The operative word in the question is stay? And the context of the question is, “why do you stay when things aren’t the way you want them to be?” “Why do you stay when your emotions about being here have turned negative?”

It took me a couple of months but I thank God for this question because I understand now why I stay, and I understand why folks leave. Folks leave because these feelings can be overwhelming, and when one is feeling overwhelmed and disconnected, leaving becomes a coping mechanism. Our Christian experience should not be filled with dread and disillusionment, but it often is.

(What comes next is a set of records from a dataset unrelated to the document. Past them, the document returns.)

{"formula": "gas-phase reaction TaMe5 → TaMe4 + Me", "xc": "ωB97M(2)//PBE0-D3(BJ)", "BDE at 298 K [kJ/mol]": 242.5}
{"formula": "an O vacancy with added N near the interface of amorphous SiO2 on amorphous InGaZnO4", "case": "2.2 Å into the amorphous InGaZnO4 from interface 1", "xc": "r2SCAN meta-GGA", "remark": "one site in one model; a metastable level in HSE06; the glass itself may hold the carrier; the same calculation in HSE06 missed its lab check", "thermodynamic charge-state transition energy (0/-1) measured from the valence band top of amorphous InGaZnO4 [eV]": 0.88}
{"formula": "a-InGaZnO (In:Ga:Zn = 2:1:3)", "case": "O atom (bonded to 2 In and 1 Ga; 3.99 Å from the defect) at an O vacancy (charge +2; the missing O was bonded to 1 In, 1 Ga and 2 Zn; nearest metals Zn at 2.1 Å, Zn at 2.1 Å, In at 2.4 Å, Ga at 2.6 Å and In at 3.0 Å)", "xc": "LAK on r2SCAN geometries", "remark": "such values missed their lab check; a learned potential made the glass", "¹⁷O quadrupolar coupling constant C_Q [MHz]": 3.99}
{"formula": "β-Si3N4(0001) with surface densities of 6.0 nm⁻² for NH2 and 6.0 nm⁻² for NH", "case": "loss peak (mostly the scissor of NH2 bonded to Si) in the infrared difference spectrum (after less before, reacting groups only, field normal to the surface, 20 cm-1 line width) of the step N-H* + SiMe3(NMe2) → N-SiMe2(NMe2)* + CH4, 1.5 nm² surface cell", "xc": "r2SCAN+rVV10", "remark": "such values missed their lab check in r2SCAN+rVV10; the product may have lower forms", "harmonic wavenumber [cm-1]": 1534}
{"formula": "InGaZnO4", "sg": "P2/m", "case": "interstitial N, Ga and Zn ordered in rows, charge +1, spin 1, about Cs symmetry, nucleus: O with 2 Ga at 1.87 to 2.06 Å and 2 Zn at 1.98 to 1.99 Å, 3.57 Å from the atom with the most spin", "xc": "PBEsol on HSE06 geometries", "remark": "this charge is never the stable one", "isotropic ¹⁷O hyperfine constant A_iso [MHz]": -4.20, "electron–nuclear dipolar coupling constant T for ¹⁷O (A∥ = A_iso + 2T) [MHz]": -1.68, "nuclear quadrupole coupling constant of ¹⁷O [MHz]": -2.38, "Voronoi atomic spin population ρ [electrons]": 0.023}
{"formula": "a-InGaZnO (In:Ga:Zn = 4:1:1)", "case": "O atom (bonded to 2 In and 2 Ga; 3.00 Å from the defect) at an O vacancy holding one H (charge +1; as H on metal; the missing O was bonded to 2 In and 2 Ga; nearest metals Ga at 1.8 Å, Ga at 2.0 Å, In at 2.3 Å, In at 2.4 Å and Ga at 3.4 Å)", "xc": "LAK on r2SCAN geometries", "remark": "such values missed their lab check; a learned potential made the glass", "¹⁷O quadrupolar coupling constant C_Q [MHz]": 1.53}
{"formula": "gas-phase ion-pair formation e⁻ + BCl2(OPh) → BCl2⁺ + OPh⁻ + e⁻", "xc": "r2SCAN-D4//ωB97X-D3(BJ)", "remark": "not checked against measurements", "0 K thermochemical limit for the reaction [eV]": 9.90}
{"formula": "F_O in amorphous In-Zn oxide (In:Zn = 1:5)", "case": "oxygen position formerly bound to zinc at 1.90, 1.91 and 1.92 Å and indium at 2.30 Å, Fermi level at the bottom of the conduction band, relative to half a molecule each of F2 and O2", "xc": "DD-PBE0", "remark": "a learned potential made the glass; not checked against measurements; one site in one model; may include the glass's own relaxation", "defect formation energy E^f[X^q] for q = +1 [eV]": -0.35}
{"formula": "bare (110) face of RuAl", "case": "Ta atom (in C8H24N4Ta; bonded to 4 N, and to 2 Ru and 2 Al of the surface) of reacted Ta(NMe2)5 (split into C8H24N4Ta (on Al and Ru), C2H5N (on Al and Ru) and H (on Ru)), coverage = 1.00/nm2", "xc": "r2SCAN on r2SCAN+rVV10 geometries", "remark": "other products may be lower", "Ta Bader charge (ground state) [e]": 2.14, "final-state partial charge on Ta from Bader analysis, including the charge of the core hole [e]": 1.65, "Bader electron gain ΔN of the adsorbate in response to core ionization (overestimates the transferred charge)": 1.18}
{"formula": "hydroxylated monoclinic ZrO2(-111) slab carrying 4.5 bridging OH groups per square nanometer", "case": "band of the umbrella of CH3 bonded to Si (3 modes per cell) at the reacting site after the step O-H* + SiMe3(NMe2) → O-SiMe3* + HNMe2, 1.3 nm² surface cell", "xc": "GGA-PBEsol", "remark": "not checked against measurements; the product may have lower forms; rough, from few k-points", "infrared band strength per cell, summed over the two in-plane axes [km/mol]": 86}
{"formula": "H/Si0.5Ge0.5(100)-(2×1) at a coverage of one H on each dimer atom", "case": "etch step (*GeH)(*Si)2SiF + HF(g) → (*Si)2SiF2 + *GeH2 (HF breaking the Si-Ge dimer bond), initial coordination shell of Si: F at 1.62 Å, two Si at 2.35 and 2.36 Å, Ge at 2.46 Å, rupture of the 2.46 Å bond, supercell area 1.22 nm²", "xc": "transition-state theory on HSE06-D3(BJ)//r2SCAN+rVV10 with a ωB97M-V cluster correction", "remark": "r2SCAN+rVV10 missed its lab check on barriers; one random arrangement of the alloy", "log10(r/s⁻¹) for barrier crossing per vacant site from the gas at 1 Torr and 25 °C": -15.5, "log10(r/s⁻¹) for barrier crossing per vacant site from the gas at 1 Torr and 250 °C": -7.4, "log10(r/s⁻¹) for barrier crossing per vacant site from the gas at 1 Torr and 600 °C": -3.0, "log10 of the rate constant in s⁻¹ for reaction from the adsorbed state at 25 °C": -11.0, "log10 of the rate constant in s⁻¹ for reaction from the adsorbed state at 250 °C": -0.8, "log10 of the rate constant in s⁻¹ for reaction from the adsorbed state at 600 °C": 4.6}
{"formula": "Si(100)-(2×1) surface with one OH and one H per dimer and all OH groups aligned on one side of the row", "case": "reaction MoO2Cl2 → MoOCl2(H)* + O* (in which the surface's Si-Si bond parts, with what it took from the surface in brackets), 10 Pa gas pressure, 1.18 nm² cell", "xc": "transition-state theory on r2SCAN+rVV10", "remark": "this method missed its lab check on sticking probabilities; with estimated vibrations", "log10 A (s⁻¹), reaction from the adsorbed state, 250 °C": 12.9, "lg(k/s⁻¹) for the reaction starting from the adsorbed state, 250 °C": 2.0}
{"formula": "AlF adsorbed on Al/Ir-terminated IrAl(110)", "xc": "detailed balance with unit sticking on r2SCAN+rVV10//rev-vdW-DF2", "remark": "the same calculation in rev-vdW-DF2 missed its lab check on binding energies", "log₁₀ of the desorption rate coefficient in s⁻¹ at 200 °C": -23.6, "log₁₀ of the desorption rate coefficient in s⁻¹ at 300 °C": -16.7, "log₁₀ of the desorption rate coefficient in s⁻¹ at 400 °C": -11.9}
{"formula": "W(NtBu)2(NMe2)2 adsorbed on 4H-SiC(0001), with one OH on each top Si atom", "case": "intact molecule, surface coverage 0.56 nm^-2", "xc": "HSE06-D3//r2SCAN+rVV10", "remark": "not checked against measurements; an idealized termination", "E_ads (negative for stable adsorption) [eV]": -0.85}
{"formula": "initially bare α-Al2O3(0001), after adsorbing 0.7 HBr per nm²", "case": "1.37 nm² cell", "xc": "r2SCAN+rVV10", "valence band edge of the slab, referenced to the vacuum level [eV]": -6.94, "vacuum-aligned CBM energy of the slab [eV]": -1.93}
{"formula": "amorphous In-Ga-Zn oxide (In:Ga:Zn = 1:3:6)", "case": "O atom (bonded to 1 In, 1 Ga and 2 Zn; 3.47 Å from the defect) at an O vacancy (charge 0; the missing O was bonded to 2 In, 1 Ga and 1 Zn; nearest metals Zn at 1.8 Å, In at 1.8 Å, Ga at 2.3 Å, In at 2.6 Å and Zn at 3.3 Å)", "xc": "r2SCAN meta-GGA", "remark": "not checked against measurements; a learned potential made the glass; it may ionize in a larger cell; with the core hole its sign may differ", "initial-state ΔBE(O 1s) vs. the O mean in the defect-free film [eV]": 0.00, "defect-induced initial-state shift in the O 1s binding energy of the same atom [eV]": 0.16}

When we are feeling overwhelmed with our Christian experience if we don’t face that reality with purpose and clarity we will either leave, or stay and wreak havoc. You ever wonder why some of the members of the church who have been there for 20 some-odd years come across as bitter and generally unhappy? I’ve met so many of them. And it seems to me that these folks have not cried it out with God and asked Him what is going on with me…

So why do I stay? I stay because Christ’s values are now my values; I personally own His statutes and deeply honor His commandments. I stay because I still profoundly believe in His plan of salvation and I honor His commitment to that plan. I stay because I continue to see His vision for my future by looking at what He has delivered me from in my past. I stay because He has started a work in me and I’m looking forward to Him completing it. I stay because the only beauty I know in life is Christ and I am marvelously drawn to that beauty. I stay because words like faith, hope, grace, deliverance and victory have meaning in His presence. I stay because in Him I am alive.

I suppose it’s important for Christians to evaluate their reasons for staying, because it’s for certain that your reasons for staying will be checked and challenged at some point. It’s a bitter experience, but well worth it, if you’d only stay.

Psalms 18:16-18

He sent from above, he took me, he drew me out of many waters. He delivered me from my strong enemy, and from them which hated me: for they were too strong for me. They prevented me in the day of my calamity: but the LORD was my stay.